This week, the OWCN management team and member organization International Bird Rescue are pleased to host the Global Oiled Wildlife Response System (GOWRS) for a series of meetings, activities and planning.
A collaborative project comprising 11 partner organizations, GOWRS is working to raise the level of oiled wildlife readiness and response and care worldwide. Among its objectives: develop a governance system for the notification and mobilization of international wildlife response resources during large oil spills and establish international standards of animal care. GOWRS also aims to help build or expand response networks in regions that don’t have the capacity to respond to animals in distress.
Facilitated by the Sea Alarm Foundation (Belgium), GOWRS meets twice a year in alternating locations. This was the project’s first visit to California. In addition to SAF, OWCN and IBR leadership, attendees included representatives from Massey University (New Zealand), RSPCA (UK), Aiuka (Brazil), Focus Wildlife (WA state and Canada), PRO Bird (Germany), SANCCOB (South Africa), Tri-State Bird Rescue (Delaware) and WRCO (Belgium).

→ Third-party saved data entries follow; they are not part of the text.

PBEsol predicts that AlLuO3 (R-3c) has a volume of 12.6 A^3/atom.

HSE06 predicts that monoclinic In₃TiSn₂O₆ (C2/m) has a volume of 14.9 A^3/atom.

MS-PBEl predicts that tetragonal NpIr₂Si₂ (P4/nmm) (under uniaxial strain of +0.75% in the [001] direction) (remark: not the ground state) has a volume of 16.5 A^3/atom.

HSE06 gives Si24H56BiI9N4 (P-1) a volume of 21.8 A^3/atom.

r2SCAN predicts that rocksaline MgMoN₂ (under uniaxial strain of +1% in the [11-20] direction) has a volume of 9.7 A^3/atom. In experiments on unstrained MgMoN2 (P63/mmc), the volume is 9.68 Å³/atom (298 K, diffraction).

PET-OMAD-S (machine-learned potential) predicts that trigonal Ta₂MoSi₂C₅ (P3m1) (ordered, space group P3m1, 21% unlike pairs) has a volume of 12.3 A^3/atom.

r²SCAN+D3(BJ)-ATM predicts that orthorhombic V₂Al (Cmcm) has a volume of 13.7 A^3/atom.

AM05 predicts that LuNiGa2 (Cmcm) has a volume of 15.9 A^3/atom.

PET-OMAD-S (machine-learned potential) predicts that rhombohedral Ga₄N₃P (R3m) (under 6 GPa pressure) has a volume of 12.7 A^3/atom.

PBEsol gives tetragonal YLa₂O₄Cl (P4/mmm) a volume of 17.7 A^3/atom.

PBEsol gives ZnS (P3m1) (-2.4% biaxial strain in the (11-20) plane) a volume of 18.7 A^3/atom. Measurements on unstrained ZnS (10-layer polytype, P63mc) find a volume of 19.76 Å³/atom (diffraction).

r²SCAN+D3(BJ) predicts that Hf3PtSe8 (P1) (-1% biaxial strain in the (001) plane) has a volume of 24.0 A^3/atom.

PET-OMAD-S (machine-learned potential) gives monoclinic BaBiPS₄ (C2/m) a volume of 24.9 A^3/atom.

GAM predicts that Cu2HgSnS4 (I-42m) has a volume of 23.0 A^3/atom.

GAM predicts that In5GaN2As4 (Cm) (-2% biaxial strain in the (010) plane) has a volume of 24.4 A^3/atom.

r²SCAN+rVV10 gives monoclinic Mo₄ZrSTe₉ (Cm) a volume of 26.0 A^3/atom.

vdW-DF-cx predicts that orthorhombic NaAu₃ZrSe₂S₂ (Cmm2) has a volume of 25.4 A^3/atom.

PBEsol gives rhombohedral Zn₂V₃MnO₈ (R-3m) (biaxially strained by -0.75% in the (0001) plane) a volume of 10.3 A^3/atom.

PBEsol gives SnGa4S7 (Pc) (-2% biaxial strain in the (001) plane) a volume of 22.4 A^3/atom. When unstrained SnGa4S7 (Pc) is measured, the volume is 22.91 Å³/atom (293 K, diffraction).

LAK gives tetragonal HfGeSi₂O₈ (I-4m2) a volume of 10.2 A^3/atom.

r²SCAN+rVV10 gives trigonal MoVTe₄ (P-3m1) (biaxially strained by -1% in the (0001) plane) a volume of 25.7 A^3/atom.

r2SCAN predicts that 3C-AlN (under 3 GPa pressure) has a volume of 10.3 A^3/atom. In the lab, AlN (P63mc) at ambient pressure shows a volume of 10.43 Å³/atom (diffraction).

r2SCAN predicts that rhombohedral GaAl₂B₂Sb₅ (R3m) (ordered, space group R3m, 20% unlike pairs) has a volume of 24.8 A^3/atom.

HSE06 predicts that hexagonal NpBr₃ (P6₃/m) has a volume of 30.5 A^3/atom. When it is measured, the volume is 29.73 Å³/atom (diffraction).

PBEsol predicts that IrRu5 (Cmmm) has a volume of 13.5 A^3/atom.

r2SCAN predicts that cubic Ba₂FeH₆ (Fm-3m) has a volume of 13.4 A^3/atom.

r2SCAN gives scheelite-type ZrSiO₄ a volume of 9.9 A^3/atom. When it is measured, the volume is 9.81 Å³/atom (diffraction).

PET-OMat-S (machine-learned potential) predicts that orthorhombic MnCo₂B₄ (Immm) has a volume of 7.6 A^3/atom.

rev-vdW-DF2 predicts that trigonal InGa₇Te₂Se₆ (P3m1) (biaxially strained by +1.6% in the (0001) plane) has a volume of 27.6 A^3/atom.

r2SCAN gives orthorhombic Zn₂CdTe₃ (Cmc2₁) a volume of 30.7 A^3/atom.

PBEsol predicts that tetragonal BaMo₂O₄ (I4₁/amd) has a volume of 13.6 A^3/atom.

GAM gives orthorhombic TaW₇ (Cmmm) a volume of 16.1 A^3/atom.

“This is an entity that brings in new ideas from all around the world,” said Curt Clumpner, OWCN deputy director of animal care operations. “Learning how one another’s organizations approach different kinds of problems and care for different species makes us all stronger as a global response system and as individual organizations.”
Among the week’s agenda items: discussion of governance issues critical to efficient emergency response built on trust and teamwork, tabletop readiness exercises for spill scenarios occurring in Malaysia, Denmark and Kazakhstan, meeting OWCN management and IBR staff, and taking tours of the OWCN “boneyard’ equipment facility and the San Francisco Bay Oiled Wildlife Care and Education Center managed by IBR. Chevron and ExxonMobil representatives from GOWR’s Industry Advisory Group will join meetings on Friday.
As you might imagine, many of the representatives are fanatical birders. So fittingly, the visit will come to a close with a pelagic birding trip out of Half Moon Bay, a small coastal city about 25 miles south of San Francisco. GOWRS will meet next in the fall.